Thursday, June 03, 2010

A Promise to Noah

This summer, we're focusing on some of the heroes of our scriptural tradition. First up: Noah.

I have to admit, though, that I don't totally love his story (especially the whole "God destroys everything" aspect of it)--and I have a few issues with his "heroism" (since we don't get any signs that he protested against the destruction of everyone else).

What's it all about, then?

Here, in the first book of our Bible, we get a story in which God changes. In a move that is startlingly human, God wishes to start over--to wipe the slate clean and be rid of all the mess. Noah, who we're told was the lone righteous person, gets to be saved, but also has to take up responsibility for saving all the other creatures. After a year and ten days aboard what must have been a noisy, smelly ark, Noah and his family get to set foot on dry ground. And God makes a promise: this will never happen again. Noah may be a hero, but God is the one we're to believe is most changed by the flood.

As God tells Noah that all creation will live in a new covenant relationship with God, a rainbow appears in the clouds as a sign of that promise.

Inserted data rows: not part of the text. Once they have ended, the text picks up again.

monoclinic HfO2 in P21/c, P_{O} center, O site with 3 Hf ligands, mean bond length 2.08 Å, net spin moment 0 μB when the charge is +1 and 1 μB when it is 0 by r2SCAN (remark: it has rearranged away from the named sites; one charge is never the lowest (negative U); this method missed its lab check) → (1+/0) thermodynamic transition level above the valence band edge 2.79 eV, (1+/0) thermodynamic transition level below the conduction band edge 1.79 eV
NMe3 adsorbed on bare Ge(100), with buckled dimers (p(2×2)), adsorbed as the whole molecule, 0.78 per square nanometre by ωB97M-V//r2SCAN+rVV10 (remark: the same calculation in r2SCAN+rVV10 missed its lab check) → energy of adsorption, negative when adsorption is favorable -1.68 eV
hexagonal GaN in P63mc, Cu interstitial at a threading edge dislocation, Burgers vector 1/3⟨11-20⟩, line along [0001], glide plane (1-100), core structure: 5/7 ring, one defect per 10.4 Å of line by HSE06 on r2SCAN geometries (remark: the same calculation in r2SCAN missed its lab check in Si) → defect–dislocation binding energy for q = +1, positive for attraction 3.37 eV
the gas-phase insertion SiCl4 + SiF2 → SiCl3SiClF2 by PBE0-D3(BJ)//ωB97X-D3(BJ) (remark: the same calculation in ωB97M-V missed its lab check on activation energies) → 298 K activation enthalpy for the singlet channel measured from the separated-reactant asymptote 50.2 kJ/mol
cubic ZrN, (As_{N} + V_{N}) complex, at the global minimum of its migration energy profile by PBEsol (remark: a rival form or path lies close; not checked against measurements) → relaxation volume 14.6 Å³
otherwise clean Si(001)-2×1 with in-plane strain ε∥ = −3.0%, reaction H* + H* → H2(g) (recombinative desorption) at the two atoms of one dimer (Si-H and Si-H), 2.22 nm² surface cell by HSE06-D3(BJ)//r2SCAN+rVV10 (remark: not checked against measurements) → net reaction energy to the desorbed, separated products 1.98 eV, surface reaction energy excluding product desorption 1.87 eV, desorption energy E_des (gaseous product) 0.11 eV
α-SnO in P4/nmm, Ag_{Sn} center by r2SCAN+rVV10 → Bader charge of the Ag atom in charge state -1 0.44 e
TeO2F2 → TeO2F + F (gas phase) by B2GP-PLYP-D3(BJ)//ωB97X-D3(BJ) (remark: not checked against measurements) → BDE at 0 K 3.45 eV
SiO2(101) (α-cristobalite, single SiOH: 4.9 nm⁻²), C atom (in C12H15HfO; bonded to 3 H and C; one of 2 alike) of the adsorbed product of the step O-Hf(MeCp)2(OMe)* + H2O + H2O → O-Hf(MeCp)2(OH)* + MeOH + H2O (earlier: Hf(MeCp)2Me(OMe) binds at O-H and loses Me as CH4), coverage 0.61 × 10¹⁴ cm⁻² by r2SCAN on r2SCAN+rVV10 geometries (remark: the product may have lower forms) → Bader atomic charge q(C) in the electronic ground state 0.07 e, final-state Bader charge of C, including the core-hole charge -1.12 e, adsorbate Bader electron gain in the core-hole state (overstates charge transfer) 0.07, range (max − min) of C 1s shifts over like atoms in the initial-state approximation 0.35 eV
gas-phase reaction Fe(C2Me2)(CO)4 → Fe(C2Me2)(CO)3 + CO, C2Me2: 2-butyne by r2SCAN-D4//PBE0-D3(BJ) (remark: this method missed its lab check) → enthalpy of bond dissociation at 298 K 82.7 kJ/mol
aqueous Ge(SiH3)F2-SiH3 + F⁻ reaction (Ge–Si cleavage, SiGe cluster model), extra explicit waters: 3, etchant: 1 M, mechanism: associative by LC-ωPBE-D3(BJ)/SMD//B3LYP-D4 (remark: this method missed its lab check; the change with temperature is unreliable; B3LYP-D4 and ωB97M-V disagree, so the saddle may be misplaced; ωB97M-V's barriers for Ge and SiGe are far above those from measured etch rates) → base-10 logarithm of the per-bond Eyring rate in s⁻¹ at 80 °C and an etchant concentration of 1 mol L⁻¹ -11.1
bare NiSi(010), in the setting Pnma, whose b is the shortest axis versus amorphous SiO2 with 4.1 OH per nm², initial uptake of MoCl5 with no inhibitor, precursor partial pressure 10 Pa by transition-state theory on rev-vdW-DF2//r2SCAN+rVV10 (no better than guessing on published processes) (remark: this method missed its lab check on sticking probabilities; first steps on ideal surfaces, not a film's selectivity; one patch of a glass that a learned potential made; the slab has a lower form; this approach missed its lab check on selectivity; uptake on NiSi(010) may be too high; uptake on SiO2 may be too low) → log10 of the uptake rate ratio, NiSi(010) versus SiO2, 250 °C 2.0, log10 of the uptake rate ratio, NiSi(010) versus SiO2, 400 °C 2.5, log10 of the uptake rate ratio, NiSi(010) versus SiO2, 550 °C 2.8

Whenever it appears, it will be a reminder of the everlasting covenant between God and all creations: a promise that God will not destroy everything again.

This is a good reminder for me, this week. It feels like so much is precarious and falling apart. Photos of the continuous fountain of oil pouring into the Gulf of Mexico, stories and allegations of deep wrongs committed between Israel and Palestinians (and Turks), posturing and fear of violence between North and South Korea--it all feels like we're barely hanging on. It'd be nice to have a few more rainbow-like signs of promise.

strange beauty 2
Originally uploaded by dmixo6

Rev. Elbert reminds me that rainbows are not material realities, but simple refractions of light on water--the very same water, perhaps, that caused the flood of destruction. Which makes me hold on to the hope that somewhere, amid the very present struggles of our time, possibilities for hope are tucked inside.

I pray that we'll be ready to undertake the hard work it may take to live out those hopes, making them real in our work for justice, peace and the integrity of creation.